On a night usually reserved for high school football, a couple hundred constituents gathered in the fellowship hall of First Baptist North Spartanburg, a church that averages about 2,500 attendees on Sundays. The event was sponsored by CEO Round Table of South Carolina, a conservative group promoting the idea that economic and social issues are equally important.

DeMint himself certainly did not shy away from cultural issues, which have been points of tension, even in conservative circles.

“We’re not asking the government to push our religion or morals, but don’t take them away from us,” DeMint told the audience. “That’s what they do when they redefine marriage or when they say unborn children are not really a life.”

DeMint appeared with Dr. Frank Page, executive director of the Southern Baptist Convention, who gave a less political sermonette in which he said that Christians “are the ones to blame” for what he called a cultural “mess” and urged believers to focus on the “main thing,” winning the lost to Christ.

“Some of you are naïve enough to think that if we just get the right people in office, we’ll be all right,” Page told the crowd, which echoed a few amens. “You are wrong, you are wrong, you are wrong.”

The speech demonstrated how DeMint, highly influential in the Tea Party movement, which tends to unite participants around economic issues, is still a leader – even a hero – among cultural conservatives.

The music of Chris Tomlin, popular worship leader and Christian recording artist, played before the speech, and the church’s senior pastor Dr. Mike Hamlet prayed for DeMint before he left for home.

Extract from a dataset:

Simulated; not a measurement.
{"formula": "EuBiW2O9", "space_group": "Pnma", "property": "relaxed structure and ground state", "method": {"name": "r²SCANh", "program": "dft", "in_general": "The crystal is relaxed with density functional theory in a plane-wave PAW code, using r²SCANh, a hybrid of r²SCAN with a tenth of exact exchange, with spin. DFT starts from a learned potential's guess (PET-MAD or PET-OMat) where that lies near the starting structure, and from the starting structure too where the guess goes far. A few collinear magnetic orders are tried wherever a moment survives, and the relaxation keeps the starting symmetry unless such an order lowers it. All this is at 0 K, for perfectly ordered crystals, without zero-point energy, spin–orbit coupling, a Hubbard U or long-range dispersion forces. Here r²SCAN relaxes each crystal first and searches its magnetic orders. r²SCANh then relaxes it again on a coarser k-mesh, and its energy is corrected to the usual mesh by the change that r²SCAN shows between the two. That leaves an error of about 2 meV per atom in an insulator, and up to 20 in a metal. Where both functionals give a crystal no moments and a gap of over 0.15 eV, and r²SCAN shows that the coarser mesh displaces its structure, that is corrected in the same way.", "caveats": ["Spin–orbit coupling, which is left out, may narrow this gap. In our tests on 266 insulators with bismuth, pooled over methods from PBE and r²SCAN to hybrids and G₀W₀, it took 0.45 eV off the gap in the median, and up to 1.7."]}, "notes": ["Eu's 4f electrons are in the valence. Functionals often place such levels poorly, and we haven't tested r²SCANh on them."], "caution": "Some of these results are doubtful; see the notes after them.", "values": {"volume_Å3_per_atom": 14.0, "density_g_per_cm3": 7.96, "formation_energy_eV_per_atom": -2.35, "band_gap_eV": 1.77, "least_direct_gap_eV": 1.77, "magnetic_order": "ferromagnetic", "net_spin_moment_μB_per_formula_unit": 6.0, "largest_atomic_spin_moment_μB": 5.91}, "structure": {"cell": {"a": 32.281, "b": 5.648, "c": 3.992}, "sites": [["Eu", "4c", 0.1671, 0.25, 0.2325], ["Bi", "4c", 0.0275, 0.25, 0.8056], ["W", "4c", 0.2942, 0.25, 0.2967], ["W", "4c", 0.4218, 0.25, 0.7948], ["O", "4c", 0.2403, 0.25, 0.2237], ["O", "4c", 0.298, 0.25, 0.7407], ["O", "4c", 0.4277, 0.25, 0.2388], ["O", "8d", 0.0283, 0.5231, 0.2321], ["O", "8d", 0.1116, 0.504, 0.2324], ["O", "8d", 0.1785, 0.0241, 0.7283]], "relaxed_in": "r²SCANh", "starting_structure": "a measured one from the Crystallography Open Database", "before_relaxation": {"space_group": "Pnma", "cell": {"a": 32.295, "b": 5.652, "c": 3.985}, "sites": [["Eu", "4c", 0.1667, 0.25, 0.2364], ["Bi", "4c", 0.0276, 0.25, 0.794], ["W", "4c", 0.294, 0.25, 0.3002], ["W", "4c", 0.422, 0.25, 0.7976], ["O", "4c", 0.2414, 0.25, 0.226], ["O", "4c", 0.2984, 0.25, 0.742], ["O", "4c", 0.4269, 0.25, 0.243], ["O", "8d", 0.0281, 0.5237, 0.2357], ["O", "8d", 0.1114, 0.5047, 0.2329], ["O", "8d", 0.1788, 0.0254, 0.7294]]}}, "measured": ["The calculation began from the structure of COD 7016236 (Li et al., Dalton Transactions, 2011, doi:10.1039/c1dt10460h)."], "notes_on_the_results": {"notes": ["Relaxed EuBiW₂O₉: space group Pnma, 52 atoms in the primitive cell, 14.00 Å³ per atom, 7.96 g/cm³", "Neighbours: Eu has 7 O at 2.29 to 2.41 Å [2 more O at 3.04 Å]. Bi has 6 O (2 at 2.21, 2 at 2.30 and 2 at 2.76 Å) [2 more O at 3.18 Å]. W1 has 5 O (4 at 1.76 to 1.80 and 1 at 2.22 Å) [WO₅ trigonal bipyramid]. W2 has 6 O (3 at 1.78, 2 at 2.07 and 1 at 2.23 Å) [WO₆ octahedron, uneven bonds, angles 76 to 103°]. O1 and O5 have 1 W at 1.76 to 1.78 Å and 1 Eu at 2.29 to 2.37 Å. O2 and O3 have 2 W (1 at 1.78 and 1 at 2.22 to 2.23 Å) (169 to 173° apart). O4 has 1 W at 2.07 Å and 3 Bi (1 at 2.21, 1 at 2.30 and 1 at 2.76 Å). O6 has 1 W at 1.80 Å and 2 Eu at 2.38 and 2.41 Å. The shortest Bi–W distance is 3.43 Å, Eu–W 3.54 Å, Bi–Bi 3.68 Å, Eu–Eu 3.99 Å and W–W 3.99 Å.", "DFT ends in this structure both from the starting structure and from a learned potential's guess. Those two relaxations were in r²SCAN, from whose result r²SCANh went on.", "Formation energy: −2.350 eV per atom, from distorted bcc Eu (space group Cmme, antiferromagnetic in the lowest state that our search found in r²SCANh), rhombohedral Bi (space group R-3m), bcc W (space group Im-3m) and O₂ molecules.", "A moment of about 6 μB marks Eu as trivalent, or nearly so. The real trivalent ion has no moment in its ground state, since its orbital moment, which is left out here, cancels its spin. Functionals also tend to put its one empty majority-spin 4f level too low, which can make a gap far too narrow.", "Magnetism: undecided, since r²SCANh can't rank its best parallel and opposed orders. The results here are for the one that is ferromagnetic, with a net moment of 6.00 μB per formula unit (μ₀M = 0.384 T). The moments within atomic spheres, whose radii are about 0.4 of each atom's shortest bond and so grow with it, are Eu 5.91 μB. r²SCAN searched the magnetic orders from five collinear starts, and its best with opposed spins was then relaxed in r²SCANh too. In r²SCANh that lies within 0.1 meV per Eu of parallel spins, which is too little to rank them.", "r²SCAN had relaxed the crystal to 14.09 Å³ per atom.", "Band gap (r²SCANh): 1.77 eV, direct, at a point near k = (0.17, 0.3, 0). Both edges belong to the majority spin. The valence bands are as high at a point near k = (0.05, 0.35, 0.5), to within 0.01 eV. The conduction bands are as low at a point near k = (0, 0.28, 0.06), to within 0.01 eV. Spin–orbit coupling, which is left out, may narrow this gap. In our tests on 266 insulators with bismuth, pooled over methods from PBE and r²SCAN to hybrids and G₀W₀, it took 0.45 eV off the gap in the median, and up to 1.7. On this structure r²SCAN's gap is 0.38 eV, and its least direct gap within one spin is 0.43 eV. Here k is in the reciprocal axes of the conventional cell."], "on_the_method": {"caveats": ["A moment of about 6 μB marks Eu as trivalent, or nearly so. The real trivalent ion has no moment in its ground state, since its orbital moment, which is left out here, cancels its spin. Functionals also tend to put its one empty majority-spin 4f level too low, which can make a gap far too narrow."]}}, "run_times": {"this_calculation": ["The learned potential PET-OMat, first guess at the structure, which DFT may not use (52 atoms): 15 s on 4 vCPUs (AMD EPYC).", "r²SCAN single point, 14 runs (52 atoms, spin-polarised): from 41 s (35 k-points, light settings) to 3.0 min (128 k-points) on 16 vCPUs, summing to 24 min.", "r²SCAN single point, 2 runs (52 atoms, 8 k-points, spin-polarised): 37 to 46 s each on 4 vCPUs (AMD EPYC).", "r²SCAN relaxation, 2 runs (52 atoms, spin-polarised): 1.7 min (20 k-points, 8 steps) and 2.2 min (60 k-points, 11 steps) on 16 vCPUs.", "r²SCANh single point, 3 runs (52 atoms, spin-polarised): from 78 s to 3.0 min (both of those: 8 k-points) on 32 vCPUs, summing to 5.6 min.", "PBEsol+U single point, 4 runs (52 atoms, 12 k-points, spin-polarised): 58 s to 2.2 min each on 4 vCPUs, summing to 5.6 min.", "PBEsol+U search for the lowest filling of the orbitals, 2 runs (52 atoms, 12 k-points, spin-polarised, light settings): 5.3 to 11 min each on 16 vCPUs (Intel Xeon).", "r²SCANh single point, 2 runs (52 atoms, 8 k-points, spin-polarised): 8.2 to 11 min each on 32 vCPUs (AMD EPYC).", "r²SCANh relaxation, 2 runs (52 atoms, 8 k-points, spin-polarised, 7 steps): 3.7 to 4.8 min each on 32 vCPUs (AMD EPYC).", "r²SCAN single point with band energies, 2 runs (52 atoms, 60 k-points, spin-polarised): 67 s (bands at 24 k-points) and 1.7 min (bands at 71 k-points) on 16 vCPUs (AMD EPYC).", "r²SCANh single point with band energies (52 atoms, 15 k-points, bands at 3 k-points, spin-polarised): 3.0 min on 32 vCPUs (AMD EPYC).", "Together these used 32 vCPU-hours."]}}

DeMint joked about taking heat from party leaders for throwing his weight behind “reinforcements” — such as Christine O’Donnell, Delaware’s Republican choice for U.S. Senate.

“I am in the doghouse in Washington,” DeMint said to loud cheers. “Up there I really feel out of place and sometimes disliked, and then I step off a plane in South Carolina or any other place in the country and people are encouraging me and telling me they’re praying for me.”

DeMint also touted the victories of candidates across the nation that he has supported, including Pat Toomey and Joe Miller, Republican picks for U.S. Senate from Pennsylvania and Alaska, respectively, and took a jab at former GOP colleague Sen. Arlen Specter, Democrat from Pennsylvania.

“People say I ruined everything, that Pat Toomey can’t win in Pennsylvania, that conservatives can’t win in the Northeast, and he’s well ahead in the polls. Arlen couldn’t win as a Republican or a Democrat,” he said in the speech.

O’Donnell, Toomey, and Miller all have a couple things in common — they ran as outsiders with Tea Party support, and they are pro-life, a sign of how the two strands of conservatism so often intersect.